We know that the series $\sum \frac{1}{k^{2}}$ is a $p$ -series with $p = 2 > 1$ and so $\sum \frac{1}{k^{2}}$ converges. In this part of the exercise we will see how to use information about $\sum \frac{1}{k^{2}}$ to determine information about $\sum \frac{1}{k^{2} + k} .$ Let $a_{k} = \frac{1}{k^{2}}$ and $b_{k} = \frac{1}{k^{2} + k} .$
1. Let $S_{n}$ be the $n$ th partial sum of $\sum \frac{1}{k^{2}}$ and $T_{n}$ the $n$ th partial sum of $\sum \frac{1}{k^{2} + k} .$ Which is larger, $S_{1}$ or $T_{1} ?$ Why?
2. Recall that
  
  $S_{2} = S_{1} + a_{2} and T_{2} = T_{1} + b_{2} .$
  
  Which is larger, $a_{2}$ or $b_{2} ?$ Based on that answer, which is larger, $S_{2}$ or $T_{2} ?$
3. Recall that
  
  $S_{3} = S_{2} + a_{3} and T_{3} = T_{2} + b_{3} .$
  
  Which is larger, $a_{3}$ or $b_{3} ?$ Based on that answer, which is larger, $S_{3}$ or $T_{3} ?$
4. Which is larger, $a_{n}$ or $b_{n} ?$ Explain.
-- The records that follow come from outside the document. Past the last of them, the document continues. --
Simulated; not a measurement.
{"subject": "A step of wet etching: the Si–H bond of Si–H at a corner of a ten-atom cage cut from silicon and capped with H, as on a (111) face, attacked in water by water, with 3 further water molecules", "context": "The cluster is a free molecule that stands for one site of silicon, with no lattice to hold it. The etchant is met in rinses and every aqueous bath. Clusters and etchants are crossed systematically, so this needn't be a workable etch, and one step's rate isn't a film's etch rate.", "cluster_smiles": "[SiH2]1[SiH]2[SiH2][SiH]3[SiH2][SiH]1[SiH2][Si:1]([H:2])([SiH2]2)[SiH2]3", "etchant_smiles": "[OH2:3]", "numbered_atoms": "1 is the centre, 2 leaves it, and 3 or an atom like it attacks. Protons on N, O, S and halogens are free to move, so the names are of the starting forms.", "total_charge": 0, "method": {"search": "A learned potential (OrbMol-v2), with a correction for the solvent that we fitted to DFT, searched at random for the complexes, intermediates and saddles, with protons passing directly or by way of the other molecules. It kept only paths on which the named etchant breaks the named bond, though a water may bind the centre too, and which leave the cluster's other bonds whole. So an attack by another of the molecules, on another bond or on a capping group may be faster. Most of that search ran on a quicker network that we taught to copy the potential, which then refined the lowest. All structures are closed shells, so no path by way of radicals, or of the solid's own electrons and holes, was searched.", "structures_and_vibrations": "B3LYP-D4 in PySCF, in a C-PCM continuum of water with SMD's radii (but at least 2 Å for metals), then converged the lowest candidates, followed each saddle downhill to both its ends by relaxations in short steps, and gave the vibrations, by differences of its forces. Its basis is def2-SVP on H to F, and def2-TZVP on heavier atoms without the main groups' f functions, with diffuse functions on N, chalcogens and halogens. Every structure, vibration and energy here is from DFT or beyond. B3LYP-D4 can misjudge two unlike saddles by 30 kJ/mol against ωB97M-V, so one that it passed over may be lower in that method.", "energies": "Final energies are single points by PySCF, in the def2-TZVPD basis with density fitting, in SMD's continuum of water at 25 °C, with SMD18's radii for Br and I and at least 2 Å for each metal. Elements past Kr have def2's scalar-relativistic core potentials, and there is no other relativity, no spin–orbit coupling and no counterpoise correction. The second continuum is C-PCM, with 1.2 times the van der Waals radii (1.32 Å for H, and at least 2.4 Å for metals) and no surface tensions. The values in a vacuum are on the same structures. There most ions with two or more negative charges don't bind their last electrons, which only the basis holds in. CCSD(T) is a composite estimate of its basis limit in a vacuum, with ωB97M-V's solvation energy added: Hartree–Fock in quadruple zeta, MP2's correlation extrapolated from triple and quadruple zeta (both by PySCF), and Psi4's DLPNO-CCSD(T) less its local MP2 in triple zeta, with its normal cut-offs, but for a tight one on pairs and looser ones on triples. The bases are jun-cc-pV(n+d)Z for H, B to F and Al to Cl, cc-pwCVnZ for the d block, and aug-cc-pwCVnZ less its highest diffuse shell for the heavier p block, with core potentials from Cu on. The d block's outer cores and the heavier p block's d shells are correlated, and other cores are frozen. On 14 small reactions of ours, the local approximation was 0.014 eV (0.6% of their mean size) from canonical CCSD(T) on average, and at most 0.04 eV (3%), and bound every complex a little too weakly.", "charges_and_bond_orders": "Charges, Wiberg's bond orders (both in intrinsic atomic orbitals) and frontier levels are ωB97M-V's in SMD. Atoms are numbered by their lines in that point's own structure, and angles are in degrees.", "free_energies": "A free energy adds to each method's energy the zero-point and thermal terms of a rigid rotor and harmonic oscillator, with Grimme's free-rotor entropy for soft modes, at 1 mol/L. Each state is the lowest arrangement that was found for it, with no symmetry number or entropy of conformers, so values are for one bond. Changes of conformer and of hydrogen bonds, the moves of protons away from an intermediate's centre or within the reactants' and products' complexes, and a metal's uptake of water are all taken to be fast.", "barriers_and_rates": "The barrier is the largest rise in free energy along the path, from the separate reactants, their complex, or any intermediate that is reached before that rise's top. B3LYP-D4, with estimated thermal terms, judges which minima off the path are so reached, and in a few cases in 1,000 a near tie there changes the barrier by 10 to 40 kJ/mol. Rates are Eyring's, with no tunnelling or recrossing. The continuum is that of pure water at 25 °C at every temperature, which is a rough stand-in for a hot or concentrated bath, and its own entropy is counted in the energy. Bringing molecules together costs a gas's entropy here, so a barrier from the separate reactants probably grows too fast with temperature, by roughly 15 kJ/mol in 100 K, and these rates give no reliable activation energy."}, "known_errors": "These calculations missed their check against measurements, in every method. On 31 measured rates of molecules in water, ωB97M-V's barriers are 14 kJ/mol (18%) off on average, which is over a hundredfold in rate. It orders 50 of 53 clearly different pairs of molecules' rates rightly, but its differences are about as far off as the measured ones are large. Against 19 etch rates of Si, Ge and their compounds, each taken as one site's barrier, it's 29 kJ/mol (31%) off, and orders only 16 of 21 clear pairs rightly, so it doesn't predict selectivities. Its 22 activation energies are 30 kJ/mol (51%) too low on average. No molecule tested an oxidation, fluoride's attack on Si, or any bond of Si or Ge but Si–O, and nothing tested HfO₂, ZrO₂, a low-k film or any III–V compound but AlN. For Si–Si and Si–H bonds, ωB97M-V's barriers are 6 kJ/mol (7%) off on average against five etch rates of silicon, in baths with no oxidant. In our own tests, three new searches in place of the one, with 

SiBr4(g)", "electronic energy, and free energy at 200, 300 and 400 °C with each gas at 1 bar, in eV": {"rev-vdW-DF2": [-1.98, -2.08, -2.09, -2.11], "r²SCAN+rVV10": [-2.08, -2.17, -2.19, -2.21], "optB88-vdW": [-1.98, -2.07, -2.09, -2.11], "RPBE": [-1.96, -2.05, -2.07, -2.09]}, "agreement": "The functionals agree on the sign at 300 °C, where they differ by up to 0.12 eV, or 6% of its mean size."}, "SiH4": {"reaction": "SiH4(g) → Si(s) + 2 H2(g)", "electronic energy, and free energy at 200, 300 and 400 °C with each gas at 1 bar, in eV": {"rev-vdW-DF2": [-0.24, -0.74, -0.84, -0.94], "r²SCAN+rVV10": [-0.18, -0.69, -0.78, -0.88], "optB88-vdW": [-0.2, -0.7, -0.8, -0.9], "RPBE": [0.0, -0.51, -0.6, -0.7]}, "agreement": "The functionals agree on the sign at 300 °C, where they differ by up to 0.24 eV, or 32% of its mean size."}}, "decomposition_in_the_gas": {"method": "Single points in Gaussian bases in our DFT code, on PBE0-D3(BJ) structures, for the single steps that a search with the learned potential OrbMol-v2 found likeliest. Saddles have transition-state theory's rates, and bonds that break without one a ceiling, from rejoining at every collision. The rates are for 10 Pa of the vapour in 100 Pa of N2, and are forward ones alone, so less is lost where the products rejoin. Surfaces, chains and routes of several steps aren't counted, and can be far faster. Against 5 measured rates of silanes' and aluminium alkyls' eliminations at high pressure, the rates were off by a mean factor of 18.1 in ωB97M-V, 19.8 in PBE0-D3(BJ) and 86.0 in r²SCAN-D4. As free-energy barriers, in ωB97M-V, 8 differences between them of over 0.2 eV (0.68 on average) were 29% off, and 100% had the right sign. So ωB97M-V missed our pass mark (tenfold, with differences under 50% off and 85% right in sign). No transition metal's rate was checked, nor the slowing at low pressure. These rates aren't in the simulation.", "WBr5": {"fastest_at_400_°C": "WBr5 → WBr4 + Br", "log10 of a ceiling on the calculated channels' forward rate per second at 200, 300 and 400 °C": {"ωB97M-V": [-2.6, 0.2, 1.9], "PBE0-D3(BJ)": [-5.3, -1.8, 0.4], "r²SCAN-D4": [-6.3, -2.6, -0.2], "ωB97M(2)": [-5.9, -2.2, 0.1], "CCSD(T)": [-4.8, -1.4, 0.7]}}, "SiH4": {"fastest_at_400_°C": "SiH4 → SiH2 + H2", "doubts": ["This molecule is one of the check's. At 837 °C and high pressure, ωB97M-V's rate for single molecules is 7.4 times too slow."], "log10 of the calculated channels' forward rate per second at 200, 300 and 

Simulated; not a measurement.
{"material": "amorphous Ta₆₂Hf₃₈ oxide", "family": "optical oxide films and glasses", "design": {"base": "Ta", "second": "Hf", "second_percent": 38, "third": null, "third_percent": 0, "fourth": null, "fourth_percent": 0}, "nominal_atomic_percent": {"Hf": 11.48, "O": 69.79, "Ta": 18.73}, "method": "One cell of this glass, which learned potentials quenched from the melt and DFT then relaxed. One cell's values scatter about the glass's. Springs kept the hot anions from pairing. So fast a quench leaves more disorder than a real glass has, and the composition may really crystallise or unmix. VASP then calculated the cells in r²SCAN+rVV10 at one k-point, without spin. A cell counts as relaxed if no force is over 0.15 eV/Å. A learned potential proposes how the ions follow a strain or a field, and directions in which it slides are pinned. That can leave one cell's modulus a fifth too high. The moduli are Voigt's averages, an upper bound. Neighbours are counted within 1.32 times the cation's usual distance to its three nearest anions, and their means are over the cations. The mean bond length averages each kind of bond's median. The formation energy is from the elements' crystals and molecules, whose runs had their own cutoff and k-meshes, with no correction. The electrons' responses are plain r²SCAN's. The spectrum is of independent electrons on a finer mesh, with the empty bands raised by HSE06's shift. Tauc's line is fitted where α is 30,000 to 200,000 per cm, and no gap is given where it ends well below the cells' lowest transitions. The index is at 633 nm, from ε∞ in a finite field, with that spectrum's dispersion.", "check_against_measurements": {"summary": "Against measurements on dense films and bulk glasses of oxides and oxynitrides, this method's mean error, and its root-mean-square error in a change, were: density 1% low and 5% (45 cases); Young's modulus 18% low and 21% (29 cases); index 1% high and 3% (34 cases); dielectric constant κ 3% low and 37% (76 cases); Tauc gap 13% low and 23% (31 cases, and 1 with no value). Over amorphous materials of all sorts, they were 1% high and 2% for 50 bond lengths, and 1% high and 13% for 53 coordination numbers. No formation energy or thermal conductivity was compared.", "properties": {"density": {"bar": "met", "least_change_taken_as_resolved": "12%"}, "Young's modulus": {"bar": "missed, with an error in a change of 21% (23% among films), against a bar of 11% and 64% for predicting no change", "least_change_taken_as_resolved": "26%"}, "refractive index": {"bar": "missed, with an error in a change of 4.1% among films, against a bar of 3.5% and 19% for predicting no change", "least_change_taken_as_resolved": "7%"}, "dielectric constant κ": {"bar": "missed, with an error in a change of 37% (45% among films), against a bar of 15% and 90% for predicting no change", "least_change_taken_as_resolved": "57%"}, "Tauc gap": {"bar": "missed, with an error in a change of 23%, against a bar of 9% and 39% for predicting no change", "least_change_taken_as_resolved": "26%"}, "mean bond length": {"bar": "missed, with an error in a change of 2.7% among films, against a bar of 2% and 22% for predicting no change", "least_change_taken_as_resolved": "4%"}, "mean coordination number": {"bar": "missed, with an error in a change of 13% (15% among films), against a bar of 10% and 69% for predicting no change", "least_change_taken_as_resolved": "17%"}}}, "atoms_in_the_cell": {"Hf": 11, "O": 67, "Ta": 18}, "density_g_per_cm3": 7.583, "youngs_modulus_gpa": 99.633, "mean_coordination": 5.724, "mean_bond_length_angstrom": 2.009, "formation_energy_ev_per_atom": -3.24, "static_dielectric_constant": 14.323, "refractive_index": 2.021, "tauc_gap_ev": 4.651, "bulk_modulus_gpa": 76.697, "shear_modulus_gpa": 38.813, "electronic_dielectric_constant": 3.94, "hse06_gap_between_levels_at_gamma_ev": 4.605, "failures": [], "structure_from_the_learned_potential": {"cubic_cell_side_angstrom": 11.193, "positions_angstrom": {"Hf": [[8.246, 7.156, 9.075], [6.799, 5.275, 3.807], [7.411, 1.395, 6.695], [3.931, 7.094, 2.165], [0.617, 2.735, 10.836], [8.258, 10.662, 1.666], [1.697, 10.664, 10.722], [3.134, 9.029, 7.77], [9.913, 4.615, 2.273], [4.936, 9.434, 10.591], [1.176, 0.681, 7.602]], "O": [[5.38, 6.781, 3.611], [8.693, 3.456, 1.11], [1.212, 8.68, 4.254], [6.241, 7.558, 9.626], [9.788, 3.196, 9.861], [9.165, 1.29, 5.638], [1.686, 10.54, 5.876], [7.37, 1.985, 10.119], [8.097, 5.473, 10.149], [5.623, 2.667, 7.193], [0.559, 1.964, 4.313], [7.943, 4.788, 5.431], [9.217, 7.974, 7.282], [5.473, 5.371, 5.73], [4.809, 7.948, 0.696], [4.369, 2.157, 9.924], [8.394, 7.144, 4.762], [0.937, 0.887, 0.757], [6.189, 8.227, 5.651], [0.852, 9.046, 0.274], [11.163, 2.309, 7.171], [9.396, 3.319, 3.774], [8.929, 0.526, 8.21], [10.656, 6.152, 1.128], [4.413, 10.465, 8.699], [0.253, 5.144, 3.595], [9.156, 0.123, 11.124], [1.397, 8.11, 7.197], [6.885, 0.864, 2.23], [6.689, 10.397, 11.115], [11.173, 2.939, 1.654], [4.388, 2.293, 1.859], [10.398, 4.437, 6.158], [3.59, 8.121, 9.532], [3.912, 5.39, 10.461], [3.711, 8.975, 5.77], [1.828, 10.23, 8.756], [0.882, 4.044, 9.143], [6.441, 0.521, 8.27], [2.92, 6.392, 4.74], [8.221, 5.614, 2.57], [5.667, 4.985, 8.533], [9.291, 8.878, 1.454], [1.592, 11.061, 3.069], [8.122, 9.445, 9.003], [9.893, 7.75, 10.063], [10.952, 7.022, 5.44], [4.15, 7.005, 7.383], [6.085, 3.505, 3.456], [3.034, 1.324, 7.38], [6.041, 3.962, 0.203], [4.179, 0.388, 3.972], [3.686, 8.902, 3.168], [9.661, 9.46, 5.328], [7.395, 9.556, 3.216], [9.912, 5.723, 8.135], [1.883, 7.006, 2.264], [7.599, 6.14, 7.387], [9.852, 0.328, 2.614], [0.976, 1.207, 9.55], [6.415, 1.392, 5.002], [4.032, 5.079, 1.893], [10.914, 10.326, 7.328], [8.124, 3.248, 7.456], [7.555, 10.373, 6.261], [2.336, 3.376, 0.202], [3.514, 10.521, 0.149]], "Ta": [[9.287, 6.101, 6.22], [9.044, 9.947, 7.386], [10.279, 2.68, 5.232], [6.595, 4.411, 7.021], [7.784, 3.731, 10.786], [1.239, 6.655, 3.965], [4.704, 6.485, 9.271], [10.512, 3.892, 8.257], [4.638, 1.312, 8.382], [0.28, 1.175, 2.547], [4.142, 3.723, 0.632], [2.914, 10.225, 4.184], [4.613, 7.187, 5.48], [5.615, 1.664, 3.291], [0.345, 8.954, 5.941], [7.828, 0.195, 9.831], [7.784, 8.927, 4.859], [10.564, 7.915, 0.539]]}}, "structure_relaxed_by_dft": {"cubic_cell_side_angstrom": 11.128, "positions_angstrom": {"Hf": [[8.176, 7.201, 9.024], [6.813, 5.279, 3.814], [7.368, 1.457, 6.706], [3.92, 6.984, 2.071], [0.532, 2.67, 10.774], [8.241, 10.542, 1.682], [1.718, 10.578, 10.645], [3.1, 8.991, 7.65], [9.832, 4.578, 2.231], [4.927, 9.379, 10.465], [1.197, 0.702, 7.534]], "O": [[5.317, 6.72, 3.592], [8.547, 3.44, 1.122], [1.244, 8.608, 4.188], [6.212, 7.674, 9.497], [9.701, 3.18, 9.852], [9.102, 1.318, 5.639], [1.767, 10.447, 5.845], [7.276, 1.968, 10.11], [8.052, 5.52, 10.104], [5.607, 2.712, 7.307], [0.567, 1.965, 4.288], [7.912, 4.742, 5.466], [9.208, 7.989, 7.221], [5.438, 5.281, 5.725], [4.711, 7.555, 0.358], [4.294, 2.147, 9.965], [8.329, 7.086, 4.718], [0.863, 0.814, 0.733], [6.162, 8.127, 5.682], [0.904, 8.952, 0.262], [11.099, 2.315, 7.129], [9.283, 3.312, 3.754], [8.893, 0.578, 8.181], [10.645, 6.022, 1.027], [4.41, 10.391, 8.674], [0.225, 5.087, 3.576], [9.14, 0.129, 11.105], [1.372, 8.058, 7.141], [6.938, 0.86, 2.272], [6.669, 10.3, 11.079], [11.018, 2.868, 1.642], [4.388, 2.218, 1.842], [10.375, 4.443, 6.127], [3.447, 8.131, 9.448], [3.726, 5.219, 10.326], [3.71, 8.869, 5.63], [1.832, 10.19, 8.666], [0.849, 3.995, 9.122], [6.408, 0.51, 8.247], [2.884, 6.284, 4.776], [8.189, 5.641, 2.528], [5.662, 5.113, 8.577], [9.293, 8.766, 1.498], [1.63, 11.006, 3.047], [8.109, 9.443, 8.937], [9.851, 7.763, 9.995], [10.885, 7.006, 5.371], [4.15, 6.996, 7.41], [6.107, 3.532, 3.365], [3.07, 1.341, 7.336], [5.953, 4.005, 0.141], [4.244, 0.339, 3.94], [3.695, 8.856, 2.942], [9.591, 9.427, 5.253], [7.273, 9.44, 3.168], [9.864, 5.723, 8.088], [1.891, 6.913, 2.223], [7.567, 6.194, 7.336], [9.8, 0.239, 2.685], [0.97, 1.178, 9.478], [6.341, 1.524, 5.048], [3.971, 4.993, 1.859], [10.869, 10.336, 7.206], [8.114, 3.297, 7.548], [7.486, 10.361, 6.193], [2.243, 3.277, 0.29], [3.526, 10.406, 0.194]], "Ta": [[9.26, 6.09, 6.19], [8.994, 9.96, 7.3], [10.223, 2.699, 5.19], [6.559, 4.474, 7.09], [7.708, 3.754, 10.701], [1.243, 6.585, 3.936], [4.602, 6.533, 9.431], [10.411, 3.876, 8.217], [4.623, 1.334, 8.396], [0.268, 1.131, 2.538], [4.068, 3.626, 0.583], [2.969, 10.119, 4.082], [4.581, 7.072, 5.507], [5.633, 1.687, 3.263], [0.349, 8.926, 5.869], [7.809, 0.202, 9.811], [7.7, 8.868, 4.828], [10.552, 7.822, 0.53]]}}, "run_times": ["melt and quench on the learned potential PET-MAD-S 1.6 (with VASP's single points, to correct its pressure), 6 runs (96 atoms): 3,017 to 8,851 s each on 4 vCPUs (AMD EPYC, Intel Xeon).", "r²SCAN+rVV10 relaxation in VASP, 6 runs (96 atoms): 338 to 1,571 s each on 16 vCPUs (AMD EPYC, Intel Xeon).", "r²SCAN response to a field in VASP, 4 runs (96 atoms): 864 to 2,220 s each on 16 vCPUs (AMD EPYC, Intel Xeon).", "r²SCAN+rVV10 force constants in VASP, 4 runs (96 atoms): 497 to 602 s each on 16 vCPUs (AMD EPYC, Intel Xeon).", "r²SCAN+rVV10 elastic constants in VASP, 6 runs (96 atoms): 756 to 1,607 s each on 16 vCPUs (AMD EPYC, Intel Xeon).", "HSE06 levels in VASP, 4 runs (96 atoms): 157 to 343 s each on 16 vCPUs (AMD EPYC, Intel Xeon).", "r²SCAN optical spectrum in VASP, 4 runs (96 atoms): 509 to 710 s each on 16 vCPUs (AMD EPYC, Intel Xeon).", "r²SCAN response to a field in VASP (again, by damped steps, as the Born charges had missed their sum rule) (96 atoms): 2,935 s on 16 vCPUs (AMD EPYC)."]}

Based on that answer, which is larger, $S_{n}$ or $T_{n} ?$
5. Based on your response to the previous part of this exercise, what relationship do you expect there to be between $\sum \frac{1}{k^{2}}$ and $\sum \frac{1}{k^{2} + k} ?$ Do you expect $\sum \frac{1}{k^{2} + k}$ to converge or diverge? Why?